A third of landlords are considering selling some of their properties because they feel the investment is no longer financially viable.
This is according to a survey by buy-to-let lender Landbay, which found a combination of rising interest rates and mortgage costs along with tax burdens were nudging one in three landlords to sell up.
But, whilst 34% were considering reducing their portfolio of properties, there remained 66% who did not intend to sell any of their homes in the next 12 months.
What’s more, of those who were thinking of selling, 90% said they only wanted to release some of their properties whilst 15% were intending to buy because they were restructuring their portfolios.
Rob Stanton, business development director at Landbay, said: “Our survey found that one in three landlords are thinking of selling some of their property but not all of it.
“They intend to stay in the market but are trimming their portfolios and some are reorganising as they both buy and sell property.

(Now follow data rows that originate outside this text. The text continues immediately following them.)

DFT results

Q: What does MACE-MPA-0 (machine-learned potential) give for orthorhombic TaNbO4 in Cmmm?
A: The lowest zone-center optical phonon frequency (negative if imaginary) is 86.38 cm^-1.

Q: What does PET-OMat-S (machine-learned potential) give for tetragonal RuCuAl4 in P4/nmm?
A: The lowest zone-center optical phonon frequency (negative if imaginary) is 22.85 cm^-1.

Q: What does MACE-MPA-0 (machine-learned potential) give for rhombohedral Na2Li2OSe in R-3m?
A: The lowest zone-center optical phonon frequency (negative if imaginary) is -222.7 cm^-1.

Task: estimate the PET-MAD-S 1.6 (machine-learned potential) result for monoclinic Ag2Cu3InSn2 in Pm.
Answer: lowest zone-center optical phonon frequency (negative if imaginary) 40.63 cm^-1

Q: What does MACE-MPA-0 (machine-learned potential) give for orthorhombic Y2ScTaO7 in Cmmm?
A: The lowest zone-center optical phonon frequency (negative if imaginary) is -217.5 cm^-1.

Q: What does PBE give for monoclinic Ti2SiGe in C2/m?
A: The lowest zone-center optical phonon frequency (negative if imaginary) is 74.24 cm^-1.

Task: estimate the PBE result for cubic Sr6N2BiSb in Fm-3m.
Answer: lowest zone-center optical phonon frequency (negative if imaginary) 31.77 cm^-1

Q: What does PET-MAD-S 1.6 (machine-learned potential) give for rhombohedral ZrNb4C2N3 in R-3m?
A: The lowest zone-center optical phonon frequency (negative if imaginary) is 85.33 cm^-1.

Q: What does PET-OMat-S+D3(BJ) (machine-learned potential) give for orthorhombic CaMgAsI in Pmm2 ((001)-plane biaxial strain: +3%, cell clamped out of plane)?
A: The lowest zone-center optical phonon frequency (negative if imaginary) is 47.08 cm^-1.

Q: What does PET-OMat-S (machine-learned potential) give for orthorhombic TaNb3N4 in Pmm2?
A: The lowest zone-center optical phonon frequency (negative if imaginary) is 171.2 cm^-1.

Task: estimate the SevenNet-0 (machine-learned potential) result for wurtzite HgSe in P63mc.
Answer: lowest zone-center optical phonon frequency (negative if imaginary) 17.22 cm^-1

Q: What does MACE-MPA-0+D3(BJ) (machine-learned potential) give for wurtzite cadmium sulphide (under +2.25% shear between [11-20] and [0001])?
A: The lowest zone-center optical phonon frequency (negative if imaginary) is 32.78 cm^-1.

Task: estimate the CHGNet 0.3.0 (machine-learned potential) result for tetragonal SrFe2TiO6 in P4/mmm.
Answer: lowest zone-center optical phonon frequency (negative if imaginary) -332.3 cm^-1

Q: What does PBEsol give for tetragonal zirconium dioxide in P42/nmc (at 3 GPa)?
A: The lowest zone-center optical phonon frequency (negative if imaginary) is 138.3 cm^-1, the mean clamped-ion dielectric constant is 5.613, the long-wavelength index of refraction (isotropic average) is 2.369 and the Δn (n_e − n_o) is -0.114.
Measurements on ZrO2 (baddeleyite, P21/c) at ambient pressure find a size of the birefringence of 0.07 (single crystal, at 589 nm). Measurements on ZrO2 (tetragonal, P42/nmc) find a refractive index of 2.05 (film, visible region, approximate). Measurements on ZrO2 (tetragonal, P42/nmc) at ambient pressure find an electronic permittivity of 4.9 (average over directions).

Task: estimate the PBEsol result for Li3N in P6/mmm (-0.5% biaxial strain in the (0001) plane).
Answer: lowest zone-center optical phonon frequency (negative if imaginary) -104.8 cm^-1

Q: What does PET-MAD-S 1.6 (machine-learned potential) give for trigonal CdSnSeTe in P3m1?
A: The lowest zone-center optical phonon frequency (negative if imaginary) is 43.60 cm^-1.

Q: What does PBEsol give for MgHgS2 in P-4m2 (-2.4% biaxial strain in the (001) plane)?
A: The lowest zone-center optical phonon frequency (negative if imaginary) is 46.06 cm^-1.

Task: estimate the PBE result for monoclinic SiSn in C2/c (biaxial ε_∥ = -0.5%, (001) plane).
Answer: lowest zone-center optical phonon frequency (negative if imaginary) 56.54 cm^-1

Task: estimate the PET-OMat-S (machine-learned potential) result for HfZrGa6 in I4mm.
Answer: lowest zone-center optical phonon frequency (negative if imaginary) 66.44 cm^-1

Task: estimate the PBE result for 6H-SiC in P63mc (+1% biaxial strain in the (0001) plane).
Answer: lowest zone-center optical phonon frequency (negative if imaginary) 140.9 cm^-1, mean clamped-ion dielectric constant 7.162, long-wavelength index of refraction (isotropic average) 2.676 and Δn (n_e − n_o) 0.026
When unstrained SiC (6-layer polytype, P63mc) is measured, the size of the birefringence is 0.043 (at 589 nm, Thibault's sodium-light value). When unstrained SiC (6H, P63mc) is measured, the electronic permittivity is 6.52 and the refractive index is 2.6 (visible range).

Task: estimate the PET-MAD-S 1.6 (machine-learned potential) result for orthorhombic Ag6ZnSn in Pmm2.
Answer: lowest zone-center optical phonon frequency (negative if imaginary) 63.09 cm^-1

Q: What does MACE-MPA-0 (machine-learned potential) give for hexagonal zinc telluride in P6422 (biaxial ε_∥ = +2.25%, (0001) plane)?
A: The lowest zone-center optical phonon frequency (negative if imaginary) is 43.93 cm^-1.

Q: What does SevenNet-0 (machine-learned potential) give for hexagonal Ru2CoNi in P-6m2?
A: The lowest zone-center optical phonon frequency (negative if imaginary) is 75.00 cm^-1.

Task: estimate the PBE result for beta-lead(II) fluoride.
Answer: lowest zone-center optical phonon frequency (negative if imaginary) 94.27 cm^-1, mean clamped-ion dielectric constant 3.291, long-wavelength index of refraction (isotropic average) 1.814 and Δn (n_e − n_o) 0.000
When PbF2 (Fm-3m) is measured, the electronic permittivity is 2.9 (fluorite, approximate value) and the refractive index is 1.767 (CaF2 type, at 589 nm).

Q: What does PET-OMat-S (machine-learned potential) give for tetragonal strontium magnesium molybdate in I4/m?
A: The lowest zone-center optical phonon frequency (negative if imaginary) is 37.94 cm^-1.

Q: What does revPBE give for a two-dimensional (2D) nanosheet of niobium disulfide?
A: The lowest zone-center optical phonon frequency (negative if imaginary) is 202.6 cm^-1.

Task: estimate the PBEsol result for NbMnCoIn in F-43m.
Answer: lowest zone-center optical phonon frequency (negative if imaginary) 183.6 cm^-1

Q: What does MACE-MPA-0 (machine-learned potential) give for rhombohedral TiYAl2O6 in R32?
A: The lowest zone-center optical phonon frequency (negative if imaginary) is -225.1 cm^-1.

Task: estimate the r²SCAN result for cubic SrSnO3 in Pm-3m.
Answer: lowest zone-center optical phonon frequency (negative if imaginary) 85.72 cm^-1

Task: estimate the rVV10 result for ScGe2SbS5 in P3m1.
Answer: lowest zone-center optical phonon frequency (negative if imaginary) -41.70 cm^-1

Task: estimate the PET-MAD-S 1.6 (machine-learned potential) result for CuInSe2 in P-4m2 (at 1 GPa).
Answer: lowest zone-center optical phonon frequency (negative if imaginary) 51.11 cm^-1

Q: What does PET-OMat-S (machine-learned potential) give for tetragonal CoNi4Si10 in I4/m?
A: The lowest zone-center optical phonon frequency (negative if imaginary) is 161.8 cm^-1.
DFT results

Compound & Functional & Remark & Energy of the substitutional Ta above the most stable state of Ta there [eV] & Energy of the pair of substitutional Ta and a vacancy on Ru sites above the most stable state of Ta there [eV] \\
\hline
Ta diffusion along the (10-11)[1-210] symmetric tilt grain boundary in hcp Ru & r2SCAN & this method missed its lab check & 0.00 & 1.94 \\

First-principles data

PBEsol run on Mo2Co2Ni intermetallic [I4/mmm], biaxial ε∥ = +2.25%, (110) plane finished: magnetic moment per atom = 0.55 Bohr magnetons per atom
revPBE run on TaSi2CGe2 [P3m1] finished: theoretical band gap = 0.00 eV
vdW-DF2 run on ZrNb5N6 [P-6m2] finished: formation energy per atom = -1.34 eV per atom
PBE run on Ta3CN2 [Amm2], +0.75% uniaxial deformation along [010] finished: theoretical band gap = 0.00 eV
PBE run on ordered SnS0.75Se0.25, 2D sheet, +2.25% in-plane biaxial strain (remark: doubtful) finished: ionization potential (IP) = 4.42 eV
r2SCAN run on chromium aluminum fluoride (Cr2AlF9) [Cmcm] finished: max. atomic spin moment ms = 2.840 μB
PBEsol run on PtPdMn2 intermetallic [C2/m] (remark: not the ground state) finished: mean atomic volume = 14.4 A^3/atom
PBEsol run on Nb2V2CN3 [Imm2] finished: theoretical band gap = 0.00 eV
PBEsol run on Al3GaO6 [Cm], -4.5% biaxial strain in the (010) plane finished: effective mass of electrons = 0.36 mₑ
PBE run on Sr2ScTaO6 [P4/mmm] finished: lattice parameter a = 4.060 Å, unit-cell edge length c = 8.212 Å, crystallographic density Dx = 6.100 g/cc, mean nearest-neighbour (NN) spacing = 2.143 Å, min. Sr–1NN distance = 2.717 Å, maximum first-shell Sr–neighbour separation r_max = 3.067 Å
rSCAN run on potassium indium sulfide (KInS2) [R-3m] finished: mean atomic volume = 23.8 A^3/atom [experiment: KInS2 (C2/c): volume 27.91 Å³/atom (diffraction)]
PET-MAD-S 1.6 (machine-learned potential) run on ScTaSbP [P-6m2], -1.2% uniaxial strain along [0001] finished: mean atomic volume = 20.0 A^3/atom
r2SCAN run on ordered Sn0.25Si0.75 [P3m1] finished: mean atomic volume = 23.5 A^3/atom
PBE run on molybdenum sesquisulfide (Mo2S3) [P2_1/m], biaxial ε∥ = +1.2%, (100) plane finished: density of states within about 0.2 eV of the Fermi energy = 0.461 states/eV per atom, strain energy = 2.692 meV atom⁻¹, average in-plane stress (tensile positive) = 2.288 GPa
r2SCAN run on rutile titanium dioxide [P4_2/mnm] finished: mean atomic volume = 10.4 A^3/atom [experiment: volume 10.41 Å³/atom (diffraction)]
PBEsol run on ordered Sc0.6Al0.4N [C2/m] finished: mean atomic volume = 10.1 A^3/atom
PET-OMat-S (machine-learned potential) run on Co3NiSn4 [R3] finished: formation energy per atom = 0.03 eV per atom
PBEsol run on palladium nickel silicide (PdNiSi) [F-43m] finished: crystallographic density Dx = 7.586 g/cc, mean nearest-neighbour (NN) spacing = 2.395 Å, lattice parameter a = 5.530 Å, average Pd-site bond length (4 nearest neighbors) = 2.395 Å
PBEsol run on lanthanum titanium oxide (La4Ti3O12) [R-3], biaxial ε∥ = -1.5%, (0001) plane finished: effective mass of electrons = 1.67 mₑ
PBE0@PBE run on bayerite H3AlO3 [P21/c], -3% biaxial strain in the (100) plane, other dimensions held finished: theoretical lowest direct bandgap = 8.539 eV
PBEsol run on MgHfO3 [I4/mcm] finished: effective mass of electrons = 0.31 mₑ
Stillinger-Weber (force field) run on CdHgS2 [R3m] finished: mean atomic volume = 25.0 A^3/atom
PBEsol run on hexagonal close-packed platinum finished: density of states within about 0.2 eV of the Fermi energy = 1.880 states/eV per atom, average electron speed at the Fermi level = 3.778 10⁵ m/s
r2SCAN run on Pt2SSe3, sheet (remark: doubtful) finished: ionization potential (IP) = 5.91 eV
MACE-MPA-0 (machine-learned potential) run on Mg3Si2GeSb6 [P31m] finished: G_VRH = 6.32 GPa, modulus of elasticity (Hill average) = 17.94 GPa, C11 = 42.68 GPa, C12 = 34.17 GPa, C13 = 30.26 GPa, C33 = 55.49 GPa
PBEsol run on bismuth cobalt aluminum oxide (Bi2CoAlO6) [R3] finished: mean atomic volume = 10.9 A^3/atom
HSEsol run on CBTSe (BaCu2SnSe4) [Ama2], biaxial ε∥ = -3%, (001) plane finished: theoretical band gap = 1.33 eV [experiment: unstrained BaCu2SnSe4 (Ama2): band gap 1.72 eV (powder)]
LAK run on ordered Cd0.2Hg0.8Te [I-4m2], biaxial ε∥ = +1.5%, (100) plane finished: mean atomic volume = 38.6 A^3/atom
LDA run on PtAl4 intermetallic [Ccce] finished: density of states within about 0.4 eV of the Fermi energy = 0.392 states/eV per atom
PBEsol run on cadmium thiogallate (CdGa2S4) [Fd-3m], +2.4% uniaxial deformation along [001] finished: effective mass of electrons = 0.11 mₑ [experiment: unstrained CdGa2S4 (I-4): electron mass 0.19 m_e (single crystal, in the basal plane, 10 K, analysis of measured exciton spectra)]
optB88-vdW run on TaSSe [P-6m2] finished: mean atomic volume = 21.3 A^3/atom
MACE-MPA-0 (machine-learned potential) run on Cs2PbSnIBr5 [Pmmm] finished: formation energy per atom = -1.36 eV per atom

“Higher costs are typically why landlords want to sell, not just interest rates but taxation is also an issue for some.
“On the positive side, two thirds of landlords have no intention of selling and 36% of those are looking to buy property. The market is changing and landlords who see opportunities are taking them while others are rethinking their strategy.”
When focusing in on the regions, there was a mixed picture. Half of landlords in London said they wanted to sell some property. In the South of England, 29% of landlords intended to sell, in the North it was 25% and in the Midlands 22%.
The main reason for selling, cited by 65% of landlords, was rising interest rates, up from 45% a year ago.
Meanwhile, 30% said the rent was not covering their mortgage costs compared to 22% in October 2022. The rise in these percentages was not surprising given that Bank of England base rate was 2.25% a year ago and is now 5.25%.
Landlord taxation was also given as a reason to dispose of property by 40% of respondents and 25% pointed to the lowering of Capital Gains Tax.